## [Your instructions]
Which lines run from the line with "N 19.251 -1.224 -11.864" through the line with "N 10.255 3.83 -4.121" in the entries below? Print them exactly, both ends included, and nothing more.
Information provided START
Relaxed structures from a DFT study of interstitial Na in Si2CN4 (Aea2)

They can include metastable forms and reference structures, such as a clean host or a free molecule. Learned potentials proposed many of the starting structures, and made any amorphous part.

A periodic cell (C12N48NaSi24, charge +1), relaxed in r2SCAN:
85
Lattice="10.9346 0 0 5.4673 -6.963 -7.2743 5.4673 6.963 -7.2743" pbc="T T T"
C 10.903 -0.014 -14.334
C 16.367 0.027 -14.317
N 13.761 -1.212 -11.901
N 19.316 -1.164 -11.867
C 19.153 0.03 -11.899
N 18.993 1.224 -11.875
C 13.664 -0.007 -11.808
N 13.544 1.191 -11.778
Si 7.67 -4.131 -9.728
Si 13.145 -4.148 -9.687
Si 10.405 -2.817 -9.702
Si 15.874 -2.821 -9.697
Si 11.46 2.813 -9.697
Si 16.931 2.805 -9.714
Si 8.726 4.119 -9.71
Si 14.195 4.15 -9.696
C 16.426 -0.012 -9.468
N 10.757 -1.192 -9.418
N 16.284 -1.208 -9.447
C 10.911 0.004 -9.44
N 11.064 1.2 -9.404
N 16.567 1.185 -9.432
N 11.623 -3.788 -8.954
N 17.088 -3.817 -8.961
N 8.891 -3.202 -8.952
N 14.353 -3.151 -8.952
N 12.977 3.174 -8.957
N 10.247 3.808 -8.959
N 15.717 3.777 -8.962
N 7.514 3.149 -8.949
Si 5.984 -4.145 -7.28
Si 11.484 -4.119 -7.277
Si 8.719 -2.854 -7.275
Si 14.212 -2.781 -7.276
Si 7.673 2.762 -7.276
Si 13.139 2.849 -7.278
Si 15.881 4.11 -7.287
Si 10.386 4.156 -7.285
N 5.565 -5.781 -7.013
N 11.187 -5.771 -6.998
N 8.274 -1.246 -7.004
N 13.867 -1.152 -7.01
C 8.187 -0.045 -7.031
C 13.676 0.038 -7.025
N 8.099 1.159 -6.995
N 13.485 1.228 -6.976
N 5.449 5.734 -7.043
N 10.528 5.833 -7.023
Na 7.951 6.159 -7.032
N 7.518 -3.866 -6.528
N 12.988 -3.744 -6.531
N 10.243 -3.182 -6.533
N 15.729 -3.16 -6.529
N 6.154 3.13 -6.53
N 11.624 3.242 -6.531
N 8.855 3.804 -6.531
N 14.361 3.827 -6.536
Si 13.14 -4.12 -4.861
Si 10.406 -2.806 -4.859
Si 11.465 2.84 -4.865
Si 14.204 4.173 -4.857
Si 7.679 -4.141 -4.831
Si 4.946 -2.821 -4.847
Si 5.984 2.799 -4.843
Si 8.718 4.105 -4.828
C 10.936 0.017 -4.652
N 5.34 -1.209 -4.556
N 10.785 -1.18 -4.61
C 5.47 -0.011 -4.59
N 5.597 1.187 -4.551
N 11.091 1.213 -4.634
N 6.152 -3.814 -4.107
N 11.621 -3.782 -4.11
N 3.421 -3.154 -4.107
N 8.887 -3.15 -4.103
N 7.505 3.146 -4.094
N 12.974 3.208 -4.116
N 4.784 3.803 -4.109
N 10.241 3.793 -4.104
C 2.718 -0.016 -2.287
N 2.581 1.177 -2.287
C 8.225 0.005 -2.165
N 2.831 -1.216 -2.118
N 8.377 -1.19 -2.118
N 8.079 1.201 -2.138

A periodic cell (C12N48NaSi24, charge -1), relaxed in r2SCAN:
85
Lattice="10.9346 0 0 5.4673 -6.963 -7.2743 5.4673 6.963 -7.2743" pbc="T T T"
C 10.922 -0.003 -14.309
Na 16.301 0.044 -12.21
C 13.597 -0.014 -11.855
C 19.151 0.002 -11.86
N 13.846 -1.195 -11.809
N 19.325 -1.19 -11.849
N 13.466 1.185 -11.834
N 18.895 1.181 -11.802
Si 7.667 -4.161 -9.71
Si 13.13 -4.153 -9.702
Si 15.862 -2.853 -9.7
Si 10.412 -2.847 -9.698
Si 11.436 2.83 -9.686
Si 16.921 2.835 -9.698
Si 8.719 4.139 -9.698
Si 14.179 4.154 -9.7
N 10.753 -1.202 -9.457
N 16.272 -1.21 -9.472
C 10.916 -0.006 -9.476
C 16.387 -0.009 -9.464
N 16.494 1.194 -9.492
N 11.077 1.189 -9.44
N 11.624 -3.802 -8.961
N 8.882 -3.189 -8.96
N 14.346 -3.159 -8.955
N 7.504 3.144 -8.952
N 12.972 3.164 -8.961
N 10.225 3.797 -8.958
N 17.085 -3.802 -8.949
N 15.702 3.791 -8.95
Si 11.433 -4.281 -7.281
Si 5.984 -4.147 -7.272
Si 8.74 -2.847 -7.279
Si 14.172 -2.83 -7.274
Si 7.678 2.812 -7.27
Si 13.11 2.826 -7.28
Si 15.862 4.138 -7.273
Si 10.424 4.275 -7.275
N 5.597 -5.769 -6.995
N 8.328 -1.221 -7.025
N 13.838 -1.191 -7.006
C 8.176 -0.024 -7.045
C 13.672 0.003 -7.041
N 8.011 1.17 -7.011
N 13.517 1.199 -7.021
N 5.314 5.763 -7.005
N 11.08 -5.838 -6.914
N 10.759 5.835 -6.897
N 7.503 -3.805 -6.526
N 12.968 -3.796 -6.53
N 10.253 -3.176 -6.544
N 15.704 -3.17 -6.53
N 6.143 3.161 -6.535
N 11.601 3.164 -6.541
N 8.884 3.785 -6.535
N 14.344 3.787 -6.528
Si 13.113 -4.142 -4.866
Si 10.392 -2.824 -4.878
Si 5.998 2.807 -4.853
Si 11.453 2.819 -4.874
Si 8.726 4.132 -4.871
Si 14.198 4.135 -4.852
Si 7.653 -4.14 -4.847
Si 4.918 -2.827 -4.847
N 5.274 -1.201 -4.592
N 10.738 -1.193 -4.598
C 5.454 -0.01 -4.608
C 10.919 -0.001 -4.624
N 5.627 1.182 -4.599
N 11.098 1.191 -4.586
N 6.139 -3.794 -4.099
N 11.605 -3.777 -4.095
N 3.406 -3.192 -4.105
N 8.882 -3.187 -4.103
N 7.509 3.171 -4.11
N 12.97 3.178 -4.112
N 4.777 3.777 -4.11
N 10.234 3.773 -4.099
N 2.766 -1.223 -2.201
N 8.361 -1.189 -2.172
C 2.689 -0.02 -2.205
C 8.186 0.006 -2.186
N 2.533 1.176 -2.185
N 8.157 1.213 -2.215
C 5.511 -0.015 -0.359

A periodic cell (C12N48NaSi24, atomic moments summing to 0.5 μB), relaxed in r2SCAN:
85
Lattice="10.9346 0 0 5.4673 -6.963 -7.2743 5.4673 6.963 -7.2743" pbc="T T T"
C 10.926 -0.005 -14.31
Na 16.354 0.028 -12.118
N 19.315 -1.196 -11.86
C 13.628 -0.008 -11.877
C 19.139 -0.005 -11.879
N 13.487 1.189 -11.857
N 13.875 -1.189 -11.829
N 18.869 1.172 -11.829
Si 7.667 -4.158 -9.711
Si 13.132 -4.147 -9.704
Si 10.403 -2.835 -9.706
Si 15.862 -2.845 -9.703
Si 11.444 2.82 -9.702
Si 16.917 2.836 -9.704
Si 8.715 4.132 -9.701
Si 14.177 4.145 -9.707
N 10.771 -1.203 -9.453
N 16.277 -1.207 -9.467
C 10.92 -0.007 -9.473
N 16.495 1.197 -9.485
C 16.389 -0.005 -9.444
N 11.068 1.191 -9.44
N 11.614 -3.81 -8.965
N 17.081 -3.806 -8.959
N 8.879 -3.181 -8.965
N 14.344 -3.157 -8.957
N 7.501 3.143 -8.957
N 12.969 3.162 -8.962
N 10.236 3.801 -8.963
N 15.699 3.795 -8.958
Si 5.987 -4.151 -7.279
Si 11.437 -4.226 -7.286
Si 8.727 -2.832 -7.288
Si 14.175 -2.828 -7.274
Si 7.672 2.812 -7.275
Si 13.117 2.816 -7.283
Si 15.861 4.14 -7.278
Si 10.407 4.22 -7.283
N 5.599 -5.771 -6.996
N 8.334 -1.209 -7.021
N 13.814 -1.2 -7.005
C 8.186 -0.013 -7.046
C 13.656 -0.005 -7.041
N 8.029 1.182 -7.013
N 13.504 1.191 -7.019
N 5.317 5.761 -7.006
N 11.069 -5.806 -6.9
N 10.758 5.804 -6.89
N 7.505 -3.802 -6.534
N 12.966 -3.807 -6.538
N 10.243 -3.177 -6.549
N 15.705 -3.174 -6.539
N 6.143 3.161 -6.539
N 11.602 3.172 -6.547
N 8.88 3.792 -6.537
N 14.343 3.786 -6.535
Si 7.651 -4.136 -4.855
Si 13.114 -4.14 -4.866
Si 4.919 -2.827 -4.858
Si 10.389 -2.818 -4.879
Si 5.992 2.806 -4.86
Si 11.455 2.812 -4.877
Si 8.727 4.128 -4.865
Si 14.197 4.126 -4.858
N 5.276 -1.202 -4.585
N 10.748 -1.194 -4.594
C 5.456 -0.011 -4.613
C 10.919 -0.001 -4.621
N 5.635 1.181 -4.588
N 11.088 1.192 -4.584
N 6.136 -3.798 -4.11
N 11.597 -3.789 -4.109
N 3.407 -3.199 -4.106
N 8.879 -3.18 -4.111
N 7.504 3.179 -4.109
N 12.965 3.177 -4.112
N 4.776 3.778 -4.113
N 10.248 3.789 -4.11
N 2.806 -1.219 -2.191
N 8.338 -1.196 -2.166
C 2.697 -0.019 -2.212
C 8.21 0.003 -2.205
N 2.562 1.179 -2.183
N 8.109 1.204 -2.196
C 5.461 -0.006 -0.167

A periodic cell (C12N48NaSi24, charge +1), relaxed in r2SCAN:
85
Lattice="10.9346 0 0 5.4673 -6.963 -7.2743 5.4673 6.963 -7.2743" pbc="T T T"
C 16.387 -0.005 -14.419
C 10.926 -0.003 -14.305
N 13.913 -1.163 -11.859
N 19.251 -1.224 -11.864
C 13.659 0.02 -11.913
Na 16.382 -0.046 -11.89
C 19.116 -0.027 -11.904
N 13.537 1.218 -11.898
N 18.846 1.152 -11.88
Si 7.662 -4.167 -9.713
Si 13.124 -4.143 -9.717
Si 10.389 -2.826 -9.716
Si 15.861 -2.843 -9.698
Si 11.457 2.805 -9.719
Si 16.913 2.839 -9.695
Si 8.722 4.129 -9.716
Si 14.18 4.156 -9.707
N 10.77 -1.206 -9.454
C 10.928 -0.012 -9.483
N 11.087 1.183 -9.457
N 16.254 -1.2 -9.447
C 16.387 -0.001 -9.382
N 16.519 1.197 -9.433
N 11.606 -3.8 -8.97
N 17.076 -3.81 -8.967
N 8.87 -3.178 -8.972
N 14.339 -3.169 -8.967
N 7.501 3.166 -8.966
N 12.973 3.164 -8.97
N 10.239 3.776 -8.971
N 15.701 3.807 -8.96
Si 5.98 -4.15 -7.286
Si 11.443 -4.13 -7.299
Si 8.716 -2.814 -7.297
Si 14.182 -2.825 -7.285
Si 7.662 2.816 -7.286
Si 13.128 2.804 -7.293
Si 10.396 4.116 -7.302
Si 15.861 4.146 -7.278
C 8.208 0.005 -7.05
N 10.803 5.759 -7.05
N 5.614 -5.771 -6.994
N 11.041 -5.771 -7.017
N 8.351 -1.191 -7.023
N 13.787 -1.21 -7.013
C 13.636 -0.015 -7.042
N 8.061 1.201 -7.019
N 13.488 1.181 -7.013
N 5.303 5.765 -6.995
N 7.497 -3.781 -6.547
N 12.963 -3.811 -6.548
N 10.232 -3.172 -6.54
N 15.7 -3.172 -6.544
N 6.144 3.162 -6.54
N 11.611 3.165 -6.536
N 8.876 3.806 -6.544
N 14.341 3.78 -6.541
Si 7.659 -4.109 -4.872
Si 13.118 -4.148 -4.871
Si 4.92 -2.828 -4.866
Si 10.394 -2.814 -4.864
Si 5.985 2.805 -4.864
Si 11.446 2.801 -4.861
Si 8.722 4.141 -4.867
Si 14.188 4.104 -4.864
N 5.289 -1.208 -4.587
N 10.821 -1.206 -4.598
C 5.458 -0.014 -4.617
C 10.917 -0.004 -4.616
N 5.626 1.18 -4.585
N 11.012 1.198 -4.57
N 6.143 -3.8 -4.121
N 11.59 -3.83 -4.116
N 3.403 -3.202 -4.116
N 8.875 -3.152 -4.114
N 12.967 3.141 -4.119
N 7.504 3.185 -4.12
N 4.77 3.784 -4.118
N 10.255 3.83 -4.121
N 2.886 -1.212 -2.178
N 8.325 -1.19 -2.163
C 2.727 -0.017 -2.202
C 8.182 0.006 -2.198
N 2.571 1.177 -2.158
N 8.033 1.202 -2.165

A periodic cell (C12N48NaSi24, atomic moments summing to 0.5 μB), relaxed in r2SCAN:
85
Lattice="10.9346 0 0 5.4673 -6.963 -7.2743 5.4673 6.963 -7.2743" pbc="T T T"
C 11.251 -0.016 -14.312
C 16.451 -0.036 -14.318
N 13.858 -1.204 -11.87
C 13.657 -0.016 -11.921
N 13.47 1.174 -11.894
N 19.047 1.18 -11.887
N 19.207 -1.228 -11.766
C 19.122 -0.027 -11.811
Si 7.688 -4.142 -9.685
Si 13.153 -4.131 -9.718
Si 10.425 -2.804 -9.7
Si 15.895 -2.807 -9.708
Si 11.486 2.832 -9.717
Si 16.934 2.843 -9.687
Si 14.212 4.133 -9.738
Si 8.746 4.155 -9.704
N 16.221 -1.165 -9.463
C 10.978 0.006 -9.47
C 16.375 0.03 -9.466
N 11.114 1.204 -9.459
N 10.842 -1.191 -9.42
N 16.524 1.227 -9.414
N 11.638 -3.796 -8.959
N 17.115 -3.754 -8.954
N 8.91 -3.153 -8.957
N 14.374 -3.173 -8.961
N 7.53 3.179 -8.96
N 12.997 3.193 -8.955
N 10.262 3.785 -8.958
N 15.723 3.846 -8.966
Si 6.011 -4.167 -7.276
Si 11.509 -4.163 -7.287
Si 8.765 -2.807 -7.278
Si 14.229 -2.801 -7.283
Si 7.65 2.836 -7.279
Si 13.166 2.82 -7.28
Si 10.417 4.108 -7.278
Si 15.862 4.277 -7.279
Na 14.168 -6.327 -7.053
C 13.655 -0.008 -7.054
N 13.55 1.191 -7.053
N 15.919 5.932 -7.066
N 11.264 -5.823 -7.028
N 5.49 -5.722 -7.024
N 8.474 -1.164 -6.992
N 13.747 -1.211 -6.996
C 8.202 0.011 -7.032
N 7.93 1.186 -7.011
N 10.761 5.746 -6.998
N 7.539 -3.763 -6.543
N 13.047 -3.843 -6.536
N 10.284 -3.222 -6.541
N 15.753 -3.109 -6.544
N 11.641 3.151 -6.528
N 6.161 3.285 -6.535
N 8.91 3.751 -6.532
N 14.359 3.794 -6.517
Si 7.678 -4.155 -4.882
Si 10.429 -2.856 -4.866
Si 4.964 -2.78 -4.864
Si 6.004 2.865 -4.877
Si 8.756 4.138 -4.864
Si 13.17 -4.142 -4.834
Si 11.482 2.786 -4.849
Si 14.2 4.124 -4.841
N 5.599 1.238 -4.654
N 5.304 -1.153 -4.554
N 10.803 -1.23 -4.606
C 5.453 0.042 -4.636
C 10.945 -0.034 -4.629
N 11.08 1.165 -4.594
N 6.18 -3.754 -4.113
N 11.647 -3.81 -4.104
N 3.45 -3.168 -4.107
N 8.924 -3.233 -4.121
N 13.003 3.125 -4.101
N 7.531 3.173 -4.116
N 4.796 3.822 -4.103
N 10.27 3.775 -4.11
N 8.266 -1.195 -2.371
C 8.167 0 -2.326
N 2.906 -1.186 -2.166
C 2.751 0.009 -2.156
N 2.612 1.206 -2.099
N 8.072 1.197 -2.134

A periodic cell (C12N48NaSi24, charge -1), relaxed in r2SCAN:
85
Lattice="10.9346 0 0 5.4673 -6.963 -7.2743 5.4673 6.963 -7.2743" pbc="T T T"
C 16.444 -0.037 -14.368
C 10.918 -0.011 -14.302
Na 13.892 0.283 -13.81
N 19.284 -1.242 -11.853
N 13.612 -1.074 -11.798
C 19.108 -0.051 -11.843
N 18.915 1.141 -11.79
N 13.339 1.198 -11.735
N 15.679 -3.06 -11.337
C 13.007 0 -11.295
C 11.784 -0.095 -10.207
N 11.39 -1.308 -9.916
Si 13.12 -4.166 -9.679
Si 7.726 -4.079 -9.651
Si 10.539 -2.69 -9.741
N 11.271 1.016 -9.718
Si 11.468 2.653 -9.737
Si 8.751 4.109 -9.675
Si 14.145 4.107 -9.655
Si 15.854 -2.794 -9.647
Si 16.911 2.839 -9.649
C 16.384 0.017 -9.359
N 16.595 1.205 -9.354
N 16.183 -1.17 -9.287
N 11.604 -3.829 -8.918
N 17.112 -3.764 -8.919
N 14.352 -3.223 -8.914
N 8.934 -3.038 -8.943
N 12.949 3.131 -8.899
N 7.475 3.255 -8.902
N 10.217 3.624 -8.911
N 15.677 3.788 -8.911
Si 11.428 -4.161 -7.256
Si 10.4 4.079 -7.262
Si 6.029 -4.14 -7.246
Si 14.165 -2.892 -7.245
Si 8.748 -2.75 -7.246
Si 13.089 2.749 -7.238
Si 7.674 2.902 -7.223
Si 15.812 4.125 -7.236
N 10.897 5.726 -7.164
N 5.836 -5.825 -7.021
N 10.944 -5.79 -6.964
N 13.749 -1.279 -6.964
C 13.591 -0.083 -6.999
C 8.244 0.077 -6.992
N 13.441 1.114 -6.959
N 8.1 1.275 -6.996
N 16.061 5.793 -6.988
N 8.38 -1.123 -6.919
N 12.958 -3.882 -6.494
N 7.546 -3.781 -6.501
N 15.688 -3.249 -6.501
N 10.254 -3.149 -6.488
N 11.582 3.124 -6.461
N 6.143 3.22 -6.494
N 14.315 3.718 -6.493
N 8.861 3.924 -6.478
Si 7.633 -4.162 -4.772
Si 13.106 -4.194 -4.805
Si 4.891 -2.816 -4.836
Si 10.387 -2.815 -4.801
Si 5.999 2.813 -4.824
Si 11.387 2.845 -4.772
Si 14.177 4.079 -4.817
Si 8.625 4.327 -4.756
N 5.059 -1.148 -4.698
C 5.4 0.005 -4.683
N 5.723 1.161 -4.623
N 10.781 -1.181 -4.535
C 10.868 0.024 -4.525
N 10.955 1.229 -4.446
N 11.598 -3.801 -4.059
N 6.146 -3.639 -4.065
N 3.385 -3.207 -4.077
N 8.879 -3.174 -4.059
N 7.514 3.139 -4.079
N 12.939 3.149 -4.055
N 4.729 3.687 -4.081
N 3.044 -1.158 -2.154
C 2.852 0.038 -2.166
C 8.154 -0.032 -2.152
N 8.294 -1.229 -2.123
N 8.012 1.164 -2.109
N 2.676 1.236 -2.05

A periodic cell (C12N48NaSi24, charge -1), relaxed in r2SCAN:
85
Lattice="10.9346 0 0 5.4673 -6.963 -7.2743 5.4673 6.963 -7.2743" pbc="T T T"
C 10.936 -0.044 -14.32
C 16.293 0.057 -14.321
N 13.696 -1.192 -11.961
N 19.339 -1.212 -11.883
C 13.647 0.013 -11.924
C 19.136 -0.022 -11.933
N 18.957 1.17 -11.944
N 13.573 1.216 -11.842
N 15.719 -3.031 -11.336
Si 7.64 -4.157 -9.701
Si 13.182 -4.107 -9.668
Si 10.387 -2.877 -9.725
Si 16.932 2.704 -9.667
Si 11.447 2.804 -9.697
Si 14.184 4.135 -9.687
Si 8.728 4.158 -9.725
Si 15.964 -2.627 -9.604
N 10.78 -1.22 -9.543
C 10.937 -0.028 -9.526
N 11.066 1.168 -9.36
N 16.759 1.114 -9.293
N 16.577 -1.204 -9.086
N 17.047 -3.891 -8.973
N 11.629 -3.78 -8.951
N 8.892 -3.226 -8.976
N 7.467 3.341 -8.963
N 15.675 3.714 -8.956
N 10.231 3.763 -8.953
N 14.362 -3.067 -8.945
N 12.95 3.169 -8.942
C 17.127 -0.044 -8.801
C 7.458 -0.027 -7.737
N 8.071 -1.138 -7.378
Si 5.994 -4.191 -7.288
Si 11.392 -4.078 -7.271
Si 14.196 -2.813 -7.26
Si 8.597 -2.686 -7.344
N 7.911 1.137 -7.286
Si 7.624 2.768 -7.341
Si 13.09 2.816 -7.264
Si 15.853 4.091 -7.291
Si 10.354 4.164 -7.281
N 16.147 5.743 -7.083
N 10.675 5.82 -7.052
N 10.97 -5.706 -6.992
C 13.624 -0.01 -6.984
Na 10.033 0.342 -6.98
N 13.287 1.152 -7.001
N 5.722 -5.831 -6.947
N 13.901 -1.178 -6.887
N 10.188 -3.029 -6.553
N 7.495 -3.774 -6.529
N 12.925 -3.753 -6.53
Information provided END
## [Written solution]
N 19.251 -1.224 -11.864
C 13.659 0.02 -11.913
Na 16.382 -0.046 -11.89
C 19.116 -0.027 -11.904
N 13.537 1.218 -11.898
N 18.846 1.152 -11.88
Si 7.662 -4.167 -9.713
Si 13.124 -4.143 -9.717
Si 10.389 -2.826 -9.716
Si 15.861 -2.843 -9.698
Si 11.457 2.805 -9.719
Si 16.913 2.839 -9.695
Si 8.722 4.129 -9.716
Si 14.18 4.156 -9.707
N 10.77 -1.206 -9.454
C 10.928 -0.012 -9.483
N 11.087 1.183 -9.457
N 16.254 -1.2 -9.447
C 16.387 -0.001 -9.382
N 16.519 1.197 -9.433
N 11.606 -3.8 -8.97
N 17.076 -3.81 -8.967
N 8.87 -3.178 -8.972
N 14.339 -3.169 -8.967
N 7.501 3.166 -8.966
N 12.973 3.164 -8.97
N 10.239 3.776 -8.971
N 15.701 3.807 -8.96
Si 5.98 -4.15 -7.286
Si 11.443 -4.13 -7.299
Si 8.716 -2.814 -7.297
Si 14.182 -2.825 -7.285
Si 7.662 2.816 -7.286
Si 13.128 2.804 -7.293
Si 10.396 4.116 -7.302
Si 15.861 4.146 -7.278
C 8.208 0.005 -7.05
N 10.803 5.759 -7.05
N 5.614 -5.771 -6.994
N 11.041 -5.771 -7.017
N 8.351 -1.191 -7.023
N 13.787 -1.21 -7.013
C 13.636 -0.015 -7.042
N 8.061 1.201 -7.019
N 13.488 1.181 -7.013
N 5.303 5.765 -6.995
N 7.497 -3.781 -6.547
N 12.963 -3.811 -6.548
N 10.232 -3.172 -6.54
N 15.7 -3.172 -6.544
N 6.144 3.162 -6.54
N 11.611 3.165 -6.536
N 8.876 3.806 -6.544
N 14.341 3.78 -6.541
Si 7.659 -4.109 -4.872
Si 13.118 -4.148 -4.871
Si 4.92 -2.828 -4.866
Si 10.394 -2.814 -4.864
Si 5.985 2.805 -4.864
Si 11.446 2.801 -4.861
Si 8.722 4.141 -4.867
Si 14.188 4.104 -4.864
N 5.289 -1.208 -4.587
N 10.821 -1.206 -4.598
C 5.458 -0.014 -4.617
C 10.917 -0.004 -4.616
N 5.626 1.18 -4.585
N 11.012 1.198 -4.57
N 6.143 -3.8 -4.121
N 11.59 -3.83 -4.116
N 3.403 -3.202 -4.116
N 8.875 -3.152 -4.114
N 12.967 3.141 -4.119
N 7.504 3.185 -4.12
N 4.77 3.784 -4.118
N 10.255 3.83 -4.121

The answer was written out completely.